Using the listing below, set down exactly the lines starting at the line that contains "Within PBEsol, Sc2InAlN4" and ending at the line that contains "Ag2HgSnSe2S2 in #5", both included, and no others.

-------- Source data

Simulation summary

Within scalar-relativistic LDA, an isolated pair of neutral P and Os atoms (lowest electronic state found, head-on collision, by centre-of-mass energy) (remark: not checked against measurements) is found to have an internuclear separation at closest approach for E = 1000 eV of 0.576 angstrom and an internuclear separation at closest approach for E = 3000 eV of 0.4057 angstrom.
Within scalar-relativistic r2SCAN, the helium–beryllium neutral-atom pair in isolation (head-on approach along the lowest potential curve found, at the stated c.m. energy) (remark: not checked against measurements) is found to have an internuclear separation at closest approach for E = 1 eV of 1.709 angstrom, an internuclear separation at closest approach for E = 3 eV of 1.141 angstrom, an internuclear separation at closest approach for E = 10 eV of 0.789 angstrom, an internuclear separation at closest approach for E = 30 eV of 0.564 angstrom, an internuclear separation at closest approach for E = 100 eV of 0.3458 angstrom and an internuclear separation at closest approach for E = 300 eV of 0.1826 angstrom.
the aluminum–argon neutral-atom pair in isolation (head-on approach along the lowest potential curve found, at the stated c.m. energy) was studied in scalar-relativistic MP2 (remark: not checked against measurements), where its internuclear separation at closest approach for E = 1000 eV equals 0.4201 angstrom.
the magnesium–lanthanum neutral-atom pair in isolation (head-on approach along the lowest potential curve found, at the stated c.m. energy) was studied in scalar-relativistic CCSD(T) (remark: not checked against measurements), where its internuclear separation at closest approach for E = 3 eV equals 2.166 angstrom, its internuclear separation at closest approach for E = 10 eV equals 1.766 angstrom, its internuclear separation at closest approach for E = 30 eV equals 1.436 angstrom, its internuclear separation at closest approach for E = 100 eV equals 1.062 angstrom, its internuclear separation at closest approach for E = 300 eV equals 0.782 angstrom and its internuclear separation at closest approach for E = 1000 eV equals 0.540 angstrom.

----------------
-------- Source data

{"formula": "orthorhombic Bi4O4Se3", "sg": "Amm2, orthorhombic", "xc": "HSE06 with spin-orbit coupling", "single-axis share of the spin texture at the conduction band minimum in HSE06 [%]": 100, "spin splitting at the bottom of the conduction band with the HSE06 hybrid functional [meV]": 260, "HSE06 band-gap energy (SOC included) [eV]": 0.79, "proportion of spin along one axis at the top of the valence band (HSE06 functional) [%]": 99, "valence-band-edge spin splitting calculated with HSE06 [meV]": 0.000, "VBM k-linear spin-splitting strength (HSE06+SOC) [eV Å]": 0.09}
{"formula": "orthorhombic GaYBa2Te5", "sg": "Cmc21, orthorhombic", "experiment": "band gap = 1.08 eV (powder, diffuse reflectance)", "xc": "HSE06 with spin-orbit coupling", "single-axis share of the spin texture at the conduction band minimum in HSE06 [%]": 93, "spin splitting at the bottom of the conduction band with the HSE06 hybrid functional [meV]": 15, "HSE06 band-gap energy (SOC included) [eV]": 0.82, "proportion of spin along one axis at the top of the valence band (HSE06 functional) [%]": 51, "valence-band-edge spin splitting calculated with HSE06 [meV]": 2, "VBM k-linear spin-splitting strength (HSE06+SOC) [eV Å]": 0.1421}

----------------
-------- Source data

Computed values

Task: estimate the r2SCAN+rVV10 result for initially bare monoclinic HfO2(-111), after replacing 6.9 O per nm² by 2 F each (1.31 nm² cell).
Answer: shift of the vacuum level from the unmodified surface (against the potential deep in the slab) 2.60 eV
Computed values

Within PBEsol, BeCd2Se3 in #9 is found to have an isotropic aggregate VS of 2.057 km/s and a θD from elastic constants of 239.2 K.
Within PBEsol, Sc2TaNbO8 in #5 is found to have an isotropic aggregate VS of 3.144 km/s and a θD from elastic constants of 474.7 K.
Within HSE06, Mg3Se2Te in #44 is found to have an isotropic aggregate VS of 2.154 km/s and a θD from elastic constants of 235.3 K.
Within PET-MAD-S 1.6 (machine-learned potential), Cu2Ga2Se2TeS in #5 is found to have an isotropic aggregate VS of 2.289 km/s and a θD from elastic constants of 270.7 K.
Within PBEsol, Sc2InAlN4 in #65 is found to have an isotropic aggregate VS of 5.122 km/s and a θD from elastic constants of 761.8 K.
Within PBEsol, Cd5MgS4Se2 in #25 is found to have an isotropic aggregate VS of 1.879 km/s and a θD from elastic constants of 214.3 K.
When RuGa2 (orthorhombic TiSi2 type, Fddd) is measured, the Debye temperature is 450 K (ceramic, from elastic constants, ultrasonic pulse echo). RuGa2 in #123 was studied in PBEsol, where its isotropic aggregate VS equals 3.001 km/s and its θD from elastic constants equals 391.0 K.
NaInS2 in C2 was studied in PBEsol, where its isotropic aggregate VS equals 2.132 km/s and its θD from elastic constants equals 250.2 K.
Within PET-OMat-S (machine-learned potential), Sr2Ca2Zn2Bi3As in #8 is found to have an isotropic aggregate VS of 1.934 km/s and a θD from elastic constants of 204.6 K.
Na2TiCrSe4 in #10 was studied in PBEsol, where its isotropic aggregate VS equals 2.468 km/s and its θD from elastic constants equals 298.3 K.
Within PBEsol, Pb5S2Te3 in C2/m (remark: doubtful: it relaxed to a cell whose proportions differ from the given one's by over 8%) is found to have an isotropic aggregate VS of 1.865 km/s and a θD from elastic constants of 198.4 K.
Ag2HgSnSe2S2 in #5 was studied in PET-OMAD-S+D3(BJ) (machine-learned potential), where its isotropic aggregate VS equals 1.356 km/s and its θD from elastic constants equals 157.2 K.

----------------

Output for this exercise
Within PBEsol, Sc2InAlN4 in #65 is found to have an isotropic aggregate VS of 5.122 km/s and a θD from elastic constants of 761.8 K.
Within PBEsol, Cd5MgS4Se2 in #25 is found to have an isotropic aggregate VS of 1.879 km/s and a θD from elastic constants of 214.3 K.
When RuGa2 (orthorhombic TiSi2 type, Fddd) is measured, the Debye temperature is 450 K (ceramic, from elastic constants, ultrasonic pulse echo). RuGa2 in #123 was studied in PBEsol, where its isotropic aggregate VS equals 3.001 km/s and its θD from elastic constants equals 391.0 K.
NaInS2 in C2 was studied in PBEsol, where its isotropic aggregate VS equals 2.132 km/s and its θD from elastic constants equals 250.2 K.
Within PET-OMat-S (machine-learned potential), Sr2Ca2Zn2Bi3As in #8 is found to have an isotropic aggregate VS of 1.934 km/s and a θD from elastic constants of 204.6 K.
Na2TiCrSe4 in #10 was studied in PBEsol, where its isotropic aggregate VS equals 2.468 km/s and its θD from elastic constants equals 298.3 K.
Within PBEsol, Pb5S2Te3 in C2/m (remark: doubtful: it relaxed to a cell whose proportions differ from the given one's by over 8%) is found to have an isotropic aggregate VS of 1.865 km/s and a θD from elastic constants of 198.4 K.
Ag2HgSnSe2S2 in #5 was studied in PET-OMAD-S+D3(BJ) (machine-learned potential), where its isotropic aggregate VS equals 1.356 km/s and its θD from elastic constants equals 157.2 K.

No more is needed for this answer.